Johnson also declined to comment on whether Oakland has responded to the claim or whether he plans to sue the city.
If the city is deemed responsible for the flood, that may also impact whether or not Johnson is on the hook for paying the tenants’ relocation funds.
So far the city has paid out around $5.7 million on costs associated with the crisis.
While Johnson and the management company at the time, FPI, covered the first few weeks of hotel costs for the displaced residents, they told the city they’d exhausted their funds in February. The city has covered the payments since then, hoping to eventually get reimbursed by FEMA, a federal disaster response agency.
The city has also covered initial $500 payments to all tenants, a loan to cover the repairs, and $8,000 to $15,000 relocation payments for tenants who choose to take that money instead of staying in hotels. Oakland and Johnson have squabbled over who’s legally responsible for covering the relocation fees.
Tenants reflect on a traumatic eight months

On Wednesday evening, several tenants—many with babies and children in tow—gathered outside Coliseum Connections for what they’d hoped would be a meeting with Johnson and a who’s-who of elected officials in Oakland and Alameda County.
Of all their invitees, only District 6 Councilmember Kevin Jenkins, who represents the Coliseum area, and District 3 Councilmember Carroll Fife attended.
The residents, along with activists from the tenant advocacy group TANC, used the evening to reflect on the hardships of the past eight months, both commiserating and encouraging one another to keep pushing for a resolution. Throughout the year, they’ve pleaded with Johnson, FPI, and local officials for more support and a speedier conclusion to the crisis.
“It’s a lot of trauma, a lot of emotional stress,” said resident Dream Braggs. “Our voices will not be silenced.”
The group also gave guests a short tour of Coliseum Connections, where apartments are eerily frozen in time. Christmas decorations are still up on walls and doors, clothes piled on beds, and kids’ art supplies set up on a desk. A monstera plant wilted in one corner.
One resident opened her freezer to show mold that developed inside after power was abruptly cut to avoid electrical hazards in the flood. Another unit had visible mold on the window shades, which the tenant said predated the crisis.

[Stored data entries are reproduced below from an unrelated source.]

Calculated properties

Crystal & System & Method & Remark & Formation energy of a hydroxyl with two nearby trapped electrons at the most stable site in charge state -1 [eV] \\
\hline
interstitial H in a-InGaZnO4 at a reduced density of 4.75 g/cm³ & 168-atom supercell, sample 7, EF at the CBM, referenced to ½H2 & DFT (r2SCAN) & a learned potential made the glass; not checked against measurements; includes a lasting rearrangement of the glass & -0.78 \\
Computed values

Formula; Space group; Case; Theory; Remark; Result
fully H-covered Si(110) (one terminal H per top Si); -; "O atom (in C2H5O2; bonded to C, and to Si of the surface) of reacted acetic acid (turned into C2H5O2 (with H from the slab, on Si)), coverage 0.80 per nm²"; r²SCAN ΔSCF on r²SCAN+rVV10 geometries; "not checked against measurements; other products may be lower"; "core-level O 1s binding-energy shift (relative to O bonded to C in gaseous AcOH) -1.89 eV; initial-state part of the O 1s shift (relative to O bonded to C in gaseous AcOH) 0.64 eV; final-state (screening) part of the O 1s shift (relative to O bonded to C in gaseous AcOH) -2.53 eV"
amorphous ternary oxide containing gallium and zinc in a mole ratio of 5 to 1; -; "Ga atom (neighbours O at 1.80, 1.83, 1.88 and 1.89 Å; nearest metal Ga at 3.07 Å; 4.41 Å from the defect) at an O vacancy holding one H (charge 0; as H on metal; the missing O was bonded to 3 Ga; nearest metals Ga at 1.6 Å, Ga at 1.7 Å, Ga at 1.9 Å, Zn at 3.2 Å and Ga at 3.3 Å)"; r2SCAN meta-GGA; "not checked against measurements; a learned potential made the glass; this method's Ga and In couplings were 30 to 70% too small in two measured radicals; the isotropic part lacks core polarization; this form is never the stable one in HSE06"; "isotropic ⁶⁹Ga hyperfine coupling 213 MHz; principal ⁶⁹Ga hyperfine value (smallest in size) 205 MHz; principal ⁶⁹Ga hyperfine value (middle in size) 205 MHz; principal ⁶⁹Ga hyperfine value (largest in size) 229 MHz"
bare Au(111) substrate; -; ordered monolayer of the alkyne C20H38 (R-C≡CH → RCC* + ½ H2, R = octadecyl), 4.58 molecules per nm², 1 per cell; BEEF-vdW on rev-vdW-DF2 geometries; "this kind of calculation missed its lab check; such changes were mostly too negative; without the herringbone reconstruction"; change in work function on coating -2.00 eV
HfSi; Pnma; (101) surface, outer planes as cut: Si/Si/HfSi/Hf at depths of 0.0/0.8/1.2/2.3 Å, axes: 6.9 × 3.8 × 5.2 Å; rev-vdW-DF2; not checked against measurements; "surface energy (at mid-range chemical potentials) 2.18 J/m2; surface energy (Si-poor limit) 2.38 J/m2; surface energy (Si-rich limit) 1.99 J/m2"
polar orthorhombic (Pca21) Hf0.5Zr0.5O2; -; (001) film at +1% biaxial strain, one quasi-random Hf16Zr16O64 cell, uniform polarization reversal with the polar and spacer layers swapping roles; r²SCAN+rVV10; not checked against measurements; "switching barrier 62.3 meV per formula unit; spontaneous polarization (half the charge switched along c) 50.2 μC/cm²"
gas-phase reaction RuCpEt(CO)2 → RuEt(CO)2 + Cp; -; -; r²SCAN-D4//PBE0-D3(BJ); not checked against measurements; bond dissociation enthalpy at 298 K 356.9 kJ/mol
reactant complex of the gas-phase reaction Ti(N(CH3)2)4 + SiH(NH2)3 → TiH(N(CH3)2)3 + Si(NH2)3(N(CH3)2); -; "singlet; second reactant: a molecular model of a hydride on nitride; surface modeled: silicon nitride"; PBE0-D3(BJ)//ωB97X-D3(BJ); not checked against measurements; enthalpy at 298 K relative to the separated reactants -8.3 kJ/mol
the reaction Ni(PF3)2* → Ni(PF3)* + PF3* on Al/Ni-terminated NiAl(110); -; -; r²SCAN+rVV10//rev-vdW-DF2; the same calculation in rev-vdW-DF2 missed its lab check; activation barrier from the adsorbed reactant 0.54 eV
adsorbate-free Rh(111); -; "reaction AlMe2* → AlMe* + Me* (further dissociation; following AlMe3 → AlMe2* + Me*; the grafted Al is bonded to three Rh of the surface), 0.99 nm² cell"; r²SCAN+rVV10; "not checked against measurements; r2SCAN+rVV10's magnetism here may be an artefact"; "activation barrier 0.01 eV; reverse barrier 0.04 eV"
amorphous InGaZnO4 of low density (5.24 g/cm³); -; "In atom (bonded to 5 O; 3.99 Å from the defect) at an O vacancy (charge +2; the missing O was bonded to 2 Ga and 1 Zn; nearest metals Zn at 2.3 Å, Ga at 2.5 Å, Ga at 2.7 Å, In at 3.3 Å and Ga at 3.8 Å)"; LAK on r²SCAN geometries; "such values missed their lab check, which had only other elements; a learned potential made the glass; includes a lasting rearrangement of the glass; the sign means little, as η is near 1"; quadrupole coupling C_Q of ¹¹⁵In -261 MHz
Mg-doped rutile TiO2 with 1 Mg replacing Ti and 1 O vacancy per 8 formula units; -; lowest arrangement found, (110) film clamped to the lattice of IrO2, space group Cm, the ideal rutile cell's axes a ≤ b; DFT (PBEsol); "not checked against measurements; for one orientation of the dopants; its symmetry isn't settled"; "lattice constant a 4.495 Å; lattice constant b 4.495 Å; lattice constant c 3.155 Å; volume per formula unit 31.85 Å³; largest deviation of a cell angle from 90° 2.2 degrees"
rocksalt-structured GaN with 16.7% of its cation sites taken by Zn and 8.33% by Ta; -; stress-free, one quasi-random Ga36Zn8Ta4N48 cell; r²SCAN+rVV10; not checked against measurements; lattice constant a 4.260 Å
β-Si3N4; -; C–C defect pair (C(Si)–C(Si)), charge -4, C1 but nearly Cs symmetry, atom: the defect's C nearest to N, with 1 N and 1 C as neighbours; r2SCAN meta-GGA; "the structure may be metastable in r2SCAN; further local modes may be missing"; "on-site force constant (stiffest axis, with all other atoms held) 151.7 eV/Å²; on-site force constant (middle axis, with all other atoms held) 10.5 eV/Å²; on-site force constant (softest axis, with all other atoms held) 7.59 eV/Å²"
antipolar orthorhombic (Pbca) ZrO2 with La on 18.8% of the cation sites and compensating vacancies on 4.69% of the O sites; -; stress-free, one quasi-random Zr26La6O61 cell; r2SCAN meta-GGA; not checked against measurements; energy relative to the monoclinic phase -7.3 meV per formula unit
cubic Ta; Im-3m; (9 9 -2) free surface, unreconstructed, vicinal to (110); RPBE on rescaled PBEsol geometries; not checked against measurements; work function 4.29 eV
dissociative electron attachment to gas-phase MnOBr yielding Br⁻ and MnO; -; -; B2GP-PLYP-D3(BJ)//ωB97X-D3(BJ); not checked against measurements; thermochemical threshold energy at 0 K 0.16 eV
clean molybdenum (110) surface; -; "HfCl4 adsorbed on a full inhibitor layer of acetic acid (bound by AcOH → C2H3O* + O* + ½ H2; 3.9 per nm²), less one molecule per cell,, 1.54 nm² cell"; transition-state theory on r²SCAN+rVV10; "not checked against measurements; with estimated vibrations"; "Arrhenius activation energy of molecular desorption (250 °C) 2.52 eV; log10 of the prefactor of molecular desorption in s⁻¹ (250 °C) 17.1; log10 of the rate constant of molecular desorption in s⁻¹ (150 °C) -13.0; log10 of the rate constant of molecular desorption in s⁻¹ (250 °C) -7.2; log10 of the rate constant of molecular desorption in s⁻¹ (350 °C) -3.3"
gas-phase fragmentation of the TeH(CF3)⁻ anion to TeH⁻ and neutral CF3; -; -; ωB97M-V//ωB97X-D3(BJ); not checked against measurements; dissociation energy at 0 K 0.86 eV
rocksalt MgO; -; interstitial K (K(i)); r²SCAN with HSE06 band edges; a lower state may be missing; "highest stable charge 1 e; lowest stable charge 0.00 e"
free-standing (011) slab of polar orthorhombic (Pca21) ZrO2 with 8 cation layers; -; polar axis c, with 2 × (F⁻ added on the positive face and O replaced by F on the negative face) per 38 Å² cell; PBEsol on r²SCAN+rVV10 geometries; "not checked against measurements; includes the effect of the field from its faces' net charge; it may have no barrier to the lower form; rough, as the bare film leaves this phase; only metastable"; energy change from the bare film (per pair of charges put on the faces, taking up HF and giving off H2O, negative if favorable) -1.425 eV
amorphous InGaZnO_x (In/Ga/Zn molar ratio 2/1/1); -; "O atom (neighbours Zn at 1.98 Å (which has 5 O), In at 2.02 Å (5 O), In at 2.15 Å (6 O); 3.02 Å from the defect) at an O vacancy (charge 0; the missing O was bonded to 2 In and 1 Ga; nearest metals Ga at 1.6 Å, In at 1.9 Å, In at 2.6 Å, Zn at 2.7 Å and Zn at 2.9 Å), 1 eV broadening, energy scale calibrated to ZnO's measured peak"; r²SCAN with a full core hole; "not checked against measurements; a learned potential made the glass"; "peak cross-section of the O K-edge absorption (1st of 3 peaks) 0.71 Mb; peak cross-section of the O K-edge absorption (2nd of 3 peaks) 0.61 Mb; peak cross-section of the O K-edge absorption (3rd of 3 peaks) 0.66 Mb"
amorphous In-Ga-Zn oxide (In:Ga:Zn = 1:1:4); -; "H atom (of a hydroxyl; nearest O at 0.979 and 1.72 Å; its O has Zn at 1.96 Å (which has 4 O), Zn at 1.99 Å (5 O), In at 2.21 Å (4 O)) at interstitial H (charge -1; as a hydroxyl; nearest metals Zn at 2.4 Å, Zn at 2.6 Å, Zn at 2.6 Å, Ga at 2.7 Å and In at 2.7 Å)"; LAK on r²SCAN geometries; "such values missed their lab check, which had only other elements; a learned potential made the glass; the structure isn't a minimum in HSE06; it may ionize in a larger cell; metals trap two of the electrons, and in HSE06 such forms are almost never as stable as charge +1"; "quadrupole coupling C_Q of ²H 0.238 MHz; field-gradient asymmetry η 0.03"
CCHCCHCO/Ir(111) adsorption system; -; -; optB88-vdW//rev-vdW-DF2; the same calculation in rev-vdW-DF2 missed its lab check; formation energy (against CH4(g), H2O(g) and H2(g)) 5.61 eV
ZB InP; -; Bi-on-In substitution (Bi(In)); r²SCAN+rVV10 with HSE06 band edges; such peaks were too low in GaN; emission peak if radiative (hole capture at charge 0) 0.55 eV
gas-phase reaction SiH3OC(CF3)(CHC(CF3)(O)) → SiHOC(CF3)(CHC(CF3)(O)) + H2; -; -; r²SCAN-D4//ωB97M-V; the same calculation in ωB97M-V missed its lab check on main-group barriers; activation enthalpy at 298 K (one step) 237.0 kJ/mol
free-standing (112) slab of tetragonal (P42/nmc) HfO2 with 8 cation layers; -; indexed on a 3.6 × 3.6 × 5.2 Å cell, at +1.5% biaxial strain, bare; r²SCAN+rVV10; "not checked against measurements; it may have no barrier to the lower form; only metastable"; "surface stress along the cell's 5.12 Å edge (positive if tensile) -6.70 N/m; surface stress perpendicular to the cell's 5.12 Å edge (positive if tensile) 0.23 N/m; magnitude of the shear surface stress along the cell's 5.12 Å edge 0.07 N/m"
OH-terminated amorphous Al2O3 (7.2 OH nm⁻²); -; "surface O atom (bonded to H and 2 Al; donating an H bond to O; 2.6 Å below the adsorbate-free surface's top heavy atom) beside intact adsorbed HfBr4, coverage 0.90 per nm²"; HSE06 ΔSCF on r²SCAN+rVV10 geometries; "its lab check passed, but had no case like this; one small patch, and a learned potential made the glass; the surface is metastable, as it has a lower form; a bond of the surface opens"; "core-level O 1s binding energy (from the vacuum level of the adsorbate-free surface, calibrated to one measured line) 537.80 eV; core-level O 1s binding-energy shift (relative to the substrate's own line) 1.80 eV"
uncovered, distorted (100) face of TaN in its cubic phase; -; S atom (bonded to H and C, and to Ta of the surface) of intact adsorbed EtSH, coverage 0.65 per nm²; r²SCAN ΔSCF on r²SCAN+rVV10 geometries; "not checked against measurements; the thin slab distorts; the surface is metastable, as it has a lower form; the slab is probably too thin, so it may be 0.4 eV off"; "core-level S 2p3/2 binding-energy shift (relative to S bonded to H and C in gaseous EtSH, after adding the adsorbate-free surface's work function) -1.64 eV; initial-state part of the S 2p3/2 shift (relative to S bonded to H and C in gaseous EtSH, after adding the adsorbate-free surface's work function) 1.62 eV; final-state (screening) part of the S 2p3/2 shift (relative to S bonded to H and C in gaseous EtSH, after adding the adsorbate-free surface's work function) -3.26 eV"
Sn on Mo's site in free-standing monolayer 2H-MoS2; -; -; HSE06 hybrid DFT; such sites, shapes and spins missed their lab check; "distance from the Sn atom to its nearest neighbour, S (charge +1) 2.53 Å; Bader charge of the Sn atom (charge +1) 1.62 e; distance from the Sn atom to its nearest neighbour, S (charge 0) 2.50 Å; Bader charge of the Sn atom (charge 0) 1.65 e; net spin moment (charge -1) 1 μB; distance from the Sn atom to its nearest neighbour, S (charge -1) 2.48 Å"
zincblende Si0.5Ge0.5; F-43m; interstitial Cr (Cr(i)), an ordered alloy, in its lowest form at each charge; DD-r²SCAN; not checked against measurements; "relaxation volume (charge +1, Fermi level at the valence band top) 11.1 Å³; relaxation volume (charge +1, Fermi level at the conduction band bottom) 8.5 Å³; slope of the formation energy with tensile biaxial strain in the (001) plane (charge +1, Fermi level at the valence band top) -78 meV/%; slope of the formation energy with tensile strain under uniaxial stress along [110] (charge +1, Fermi level at the valence band top) -38 meV/%"
2H-AlN; -; interstitial Ni (Ni(i)); HSE06 hybrid DFT; "a lower state may be missing; less sure for a partly filled d or f shell; the host's gap may be too narrow; this method missed its lab check"; "transition level above valence band (+2/+1) 1.88 eV; transition level below conduction band (+2/+1) 3.72 eV; transition level above valence band (+1/0) 3.04 eV; transition level below conduction band (+1/0) 2.56 eV"
SiFN(CH3)2(ads) → N(CH3)2(ads) + SiF(ads) on mixed-terminated (Ni/Si) NiSi(111); -; -; harmonic transition-state theory on optB88-vdW//rev-vdW-DF2; "the same calculation in rev-vdW-DF2 missed its lab check on barriers; the surface itself rearranges"; "log10 of the forward rate constant in s⁻¹ (200 °C) 7.7; log10 of the forward rate constant in s⁻¹ (300 °C) 8.7; log10 of the forward rate constant in s⁻¹ (400 °C) 9.4"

Johnson, who told The Oaklandside that repairs will be complete by the end of the month, said mold was only identified in a couple of laundry machines, and that the air was “tested and signed off by the city building department.”
Power has been partially restored in the main building recently. Lights were on in the hallways Wednesday, though elevators are still down.
Tenants said they’re skeptical they’ll be able to move back in a few weeks, because the reopening date has been changed so many times. They’re also concerned about rent hikes that Johnson has said are coming. Half of the 110 units are affordable housing priced at rates set by the government for low-income tenants. The other half are market-rate, and Johnson has more leeway in raising those prices.
Privacy, Internet issues at hotels

The informal nature of Wednesday evening’s outdoor meeting gave the residents time and space to talk about experiences that don’t fit into the two-minute “public comments” they’re now used to making at City Council meetings.
They talked about the toll taken on their bodies and minds after living in hotel rooms for months on end, not knowing when to expect a return to normalcy.
“I’ve just been wanting to go back home,” said a boy, who sat on his bicycle while listening to his parents and former neighbors. “I have a comfortable bed there, and a TV that has good shows.”
Multiple tenants agreed the “Internet sucks” in the hotels, making it impossible at times to get work or school assignments done. Another tenant said it took him ages to replace his car that was submerged in the flood, preventing him from picking up his daughter at school—a rare chance he gets to see her, in a joint-custody agreement.
One woman recalled the horror of waking up in the middle of the night to U.S. Marshals shouting in the hotel hallway. Looking out the peephole in her door, she saw they had “guns a-blazing” and they’d barricaded her door and the one across from it. It turned out there had been a fugitive holed up in the hotel room that faced hers.
“There are issues with privacy,” added tenant Josue Franco, who once had an entire family walk into his hotel room after they’d been given the wrong information.
At the hotel, “it’s the same routine over and over,” he said. “You see guests come and go, but you’re still there. It feels like a prison.”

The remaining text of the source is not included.